◆ Instructions to follow
This exercise asks for the records to be retyped exactly as they read.

===== Provided material

Computed values

| Compound | Space group | Theory | E_f [eV per atom] |
|---|---|---|---|
| Ni2AgPb | Fm-3m, cubic | DFT (r2SCAN) | 0.2 |
| YCu2AlGa | I4mm, tetragonal | SevenNet-l3i5 (machine-learned potential) | -0.4 |
| PbHg5S4Se2 | P3m1, trigonal | PET-OMat-S (machine-learned potential) | -0.2 |
| Ga5B3N7Sb | P3m1 | rVV10 | -0.3 |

{"formula": "ordered Zr0.5Hf0.5O2", "sg": "P-4m2", "xc": "RPBE", "V/N [A^3/atom]": 11.7}
{"formula": "Hf2Si3C3Sn2", "sg": "R3m", "xc": "rVV10", "remark": "doubtful: it includes the strain energy of another functional's geometry", "E_f [eV atom⁻¹]": 0.33}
crystal	space group	case	functional	result
SrCoSeO6	P312	neutral Co_i defect, simulation box of 27 atoms	r²SCAN	electronic density of states near the Fermi level (within about 0.4 eV) 0.000 states/eV per atom; cell spin magnetic moment 0.000 μB; maximum local spin moment 0.000 μB
WMo2S3Se3	P3m1	neutral V_Mo defect (next to 3 S and 3 Se), simulation box of 36 atoms	r2SCAN+D3(BJ)	mean outward NN displacement Δr around the defect -0.014 Å; greatest distance moved by any host atom 0.127 Å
Simulation summary

Within DFT-LDA, a two-dimensional crystal of Ge2Bi2Se5 is found to have an orientationally averaged effective hole mass (harmonic average) of 0.718 m_e.
Within DFT (PBEsol), ordered Sr2Sn0.75Ge0.25P2 in P1 (on the lattice of Ba8Sn3GeP8) is found to have an orientationally averaged effective hole mass (harmonic average) of 1.213 m_e.
Within mTASK, 2H-CuAlO2 in P6_3/mmc (remark: doubtful) is found to have an orientationally averaged effective hole mass (harmonic average) of 4.750 m_e. Measurements on CuAlO2 (delafossite 3R, R-3m) find a hole mass of 0.9 m_e (single crystal, in the basal plane, 300 K, ARPES).
ordered Mg0.25Cd0.5Hg0.25S in I-42m (+1.6% uniaxial strain along [100]) was studied in DFT-LDA, where its orientationally averaged effective hole mass (harmonic average) equals 0.311 m_e, its E(ε) − E(0) equals 0.555 meV per atom and its uniaxial stress (tension positive) equals 0.481 GPa.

==========

◆ Response to the exercise
Computed values

| Compound | Space group | Theory | E_f [eV per atom] |
|---|---|---|---|
| Ni2AgPb | Fm-3m, cubic | DFT (r2SCAN) | 0.2 |
| YCu2AlGa | I4mm, tetragonal | SevenNet-l3i5 (machine-learned potential) | -0.4 |
| PbHg5S4Se2 | P3m1, trigonal | PET-OMat-S (machine-learned potential) | -0.2 |
| Ga5B3N7Sb | P3m1 | rVV10 | -0.3 |

{"formula": "ordered Zr0.5Hf0.5O2", "sg": "P-4m2", "xc": "RPBE", "V/N [A^3/atom]": 11.7}
{"formula": "Hf2Si3C3Sn2", "sg": "R3m", "xc": "rVV10", "remark": "doubtful: it includes the strain energy of another functional's geometry", "E_f [eV atom⁻¹]": 0.33}
crystal	space group	case	functional	result
SrCoSeO6	P312	neutral Co_i defect, simulation box of 27 atoms	r²SCAN	electronic density of states near the Fermi level (within about 0.4 eV) 0.000 states/eV per atom; cell spin magnetic moment 0.000 μB; maximum local spin moment 0.000 μB
WMo2S3Se3	P3m1	neutral V_Mo defect (next to 3 S and 3 Se), simulation box of 36 atoms	r2SCAN+D3(BJ)	mean outward NN displacement Δr around the defect -0.014 Å; greatest distance moved by any host atom 0.127 Å
Simulation summary

Within DFT-LDA, a two-dimensional crystal of Ge2Bi2Se5 is found to have an orientationally averaged effective hole mass (harmonic average) of 0.718 m_e.
Within DFT (PBEsol), ordered Sr2Sn0.75Ge0.25P2 in P1 (on the lattice of Ba8Sn3GeP8) is found to have an orientationally averaged effective hole mass (harmonic average) of 1.213 m_e.
Within mTASK, 2H-CuAlO2 in P6_3/mmc (remark: doubtful) is found to have an orientationally averaged effective hole mass (harmonic average) of 4.750 m_e. Measurements on CuAlO2 (delafossite 3R, R-3m) find a hole mass of 0.9 m_e (single crystal, in the basal plane, 300 K, ARPES).
ordered Mg0.25Cd0.5Hg0.25S in I-42m (+1.6% uniaxial strain along [100]) was studied in DFT-LDA, where its orientationally averaged effective hole mass (harmonic average) equals 0.311 m_e, its E(ε) − E(0) equals 0.555 meV per atom and its uniaxial stress (tension positive) equals 0.481 GPa.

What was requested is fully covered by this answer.